Graphs are everywhere
Molecules are graphs of atoms and bonds. Supply chains are graphs of firms, facilities, products, routes, and dependencies. Software systems are graphs of packages, services, functions, and data flows. And an organization’s collective knowledge is often best represented as a graph of entities, facts, sources, claims, and relationships.
In fact, many of the hardest problems in AI aren’t about rows in tables, or standalone chunks of text at all… but connected structures:
→
What depends on what?→
What resembles what?→
What caused what?→
What changed (and how), what conflicts (and where), and what is missing (which might actually be important)?

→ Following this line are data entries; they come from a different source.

First-principles data

Task: estimate the GW (G₀W₀@HSE06) result for Zn₅MgS₄Se₂ (#156) (P = 1 GPa).
Answer: calculated E_g^dir 3.325 eV

In the lab, SiO2 (P42/mnm) shows an optical gap of 8.75 eV (single crystal, 290 K, optical absorption threshold).
Q: What does DFT (r2SCAN) give for silicon dioxide (SiO₂) (#141)?
A: The calculated E_g^dir is 7.980 eV.

Task: estimate the hybrid DFT (HSE06) result for Mg2Cd2S3Se (R3m) (on the lattice of Mg2Zn2S3Se).
Answer: calculated E_g^dir 3.085 eV and optical transition energy (median) 7.812 eV

Task: estimate the hybrid DFT (HSE06) result for Ga2NP (Pmn21).
Answer: calculated E_g^dir 0.406 eV

When ZrO2 (tetragonal, P42/nmc) is measured, the smallest direct gap is 5.87 eV (film, nanostructure, 5 nm layers in Al2O3 nanolaminate, Al2O3 absorption subtracted, optical transmission and reflection).
Q: What does TASK give for tetragonal zirconium oxide (sheared by +0.75% between the [100] and [001] axes)?
A: The calculated E_g^dir is 5.353 eV.

Measurements on unstrained Cu2SiS3 (Cc) find a band gap of 2.56 eV (powder).
Task: estimate the hybrid DFT (HSE06) result for monoclinic Cu2SiS3 (Cc) (+1.8% shear strain between [100] and [010]).
Answer: calculated E_g^dir 2.514 eV, hole effective mass m_h* harmonically averaged over directions 0.762 m0, strain energy 0.690 meV atom⁻¹ and shear stress 0.694 GPa

Task: estimate the hybrid DFT (HSE06) result for SnGeSeTe (#160) (+3% [0001] uniaxial strain, lateral dimensions fixed).
Answer: calculated E_g^dir 0.681 eV

Q: What does evGW0@r2SCAN give for LiIn5S4Se4 (P-42m)?
A: The calculated E_g^dir is 2.394 eV.

In experiments on In2S3 (β, I41/amd), the smallest direct gap is 2.03 eV (300 K, optical).
Task: estimate the Hartree-Fock result for indium sulphide (In₂S₃) (#8).
Answer: calculated E_g^dir 8.251 eV

Q: What does GW (G₀W₀@HSE06) give for SnAl₂Se (#122) (P = 4 GPa)?
A: The calculated E_g^dir is 1.988 eV.

Task: estimate the mBJ result for AgNCO (#160) (in the NaNCO lattice).
Answer: calculated E_g^dir 3.705 eV

Q: What does SCAN0 give for Pb2STe (Pmc21)?
A: The calculated E_g^dir is 2.488 eV.

Q: What does SCAN+rVV10 give for In₇P₅As₂ (#119)?
A: The calculated E_g^dir is 0.569 eV.

Q: What does HSE06+D3 give for AuCl3 (P21/c)?
A: The calculated E_g^dir is 2.707 eV.

Q: What does DD-PBE0 give for Be₂SrNa₂F₈ (#166) (sheared by +2.4% between the [112̄0] and [11̄00] axes)?
A: The calculated E_g^dir is 13.18 eV.

Task: estimate the hybrid DFT (HSE06) result for MgSr₂BaSb₂O (#107).
Answer: calculated E_g^dir 1.401 eV

Q: What does evGW@r2SCAN give for KrF₃ (#14)?
A: The calculated E_g^dir is 8.155 eV.

Q: What does HSE06+D3 give for C₆H₄F₈N₂O₆ (#2) (under biaxial strain of +1.6% in the (100) plane)?
A: The calculated E_g^dir is 6.411 eV, the strain energy is -0.280 meV atom⁻¹ and the mean in-plane stress (negative in compression) is 0.384 GPa.

As measured, SnSe (orthorhombic (GeS-type, Pnma)) has a smallest direct gap of 1.07 eV (single crystal, 20 K, photoreflectance).
Q: What does HSE06@PBE give for β-tin(II) selenide?
A: The calculated E_g^dir is 0.676 eV.

Task: estimate the DFT (r2SCAN) result for calcium acetylide-II (in the EuC₂ lattice).
Answer: calculated E_g^dir 3.013 eV

Task: estimate the revM06 result for C2H5NO2 (P1) (at 4 GPa).
Answer: calculated E_g^dir 9.057 eV

Q: What does HSEsol give for lithium ytterbium oxide (LiYbO₂) (#166) (remark: 4f levels left out)?
A: The calculated E_g^dir is 6.869 eV and the hole effective mass m_h* harmonically averaged over directions is 1.547 m0.

Q: What does DFT (PBEsol) give for TiCaP₂O₈ (#12)?
A: The calculated E_g^dir is 2.378 eV.

Task: estimate the hybrid DFT (HSE06) result for Hg2PbTe3 (Cmc21).
Answer: calculated E_g^dir 1.717 eV

Q: What does hybrid DFT (HSE06) give for Al₄In₃As₆Sb (#44)?
A: The calculated E_g^dir is 1.109 eV.

Q: What does hybrid DFT (HSE06) give for Pb2OSe (P4/nmm)?
A: The calculated E_g^dir is 2.014 eV.

Task: estimate the DSH result for arsenic monosulfide (AsS) (#15).
Answer: calculated E_g^dir 3.212 eV

Q: What does DFT (r2SCAN) give for SnSc₂MgO₆ (#146)?
A: The calculated E_g^dir is 4.521 eV.

Q: What does mBJ give for CH4N2Se (Pnma) (on the lattice of CH4N2S)?
A: The calculated E_g^dir is 4.075 eV.

Task: estimate the M05-2X result for C₆H₆N₂O₂Se (#2).
Answer: calculated E_g^dir 6.210 eV

Experimentally, unstrained PbO (P4/nmm) has a smallest direct gap of 2.84 eV (300 K, optical absorption).
Task: estimate the PBE0-1/3 result for alpha-PbO (P4/nmm) (-1% uniaxial strain along [110]).
Answer: calculated E_g^dir 4.439 eV

Q: What does DD-RSH-CAM give for Li8SnGeO8 (Amm2)?
A: The calculated E_g^dir is 7.129 eV and the optical transition energy (median) is 13.99 eV.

HASH has built a variety of tools for inferring graphs from unstructured information, as well as structured data, and allows building systems around these strongly typed, temporal and provenance-aware graphs. Real-world decisionmaking requires this level of insight – an ability to reason over entities, relationships, history, uncertainty, and context – as well as just perform loose text retrieval.
But these capabilities raise a practical question: how can machine learning systems learn useful representations of graphs, especially when labels are scarce?
Graph-JEPA
In this post I’ll explain what Graph-JEPA is, why it differs from other graph representation learning methods, and how ideas from this line of research may be useful for knowledge graphs, agentic systems, simulation, and other graph-heavy applications.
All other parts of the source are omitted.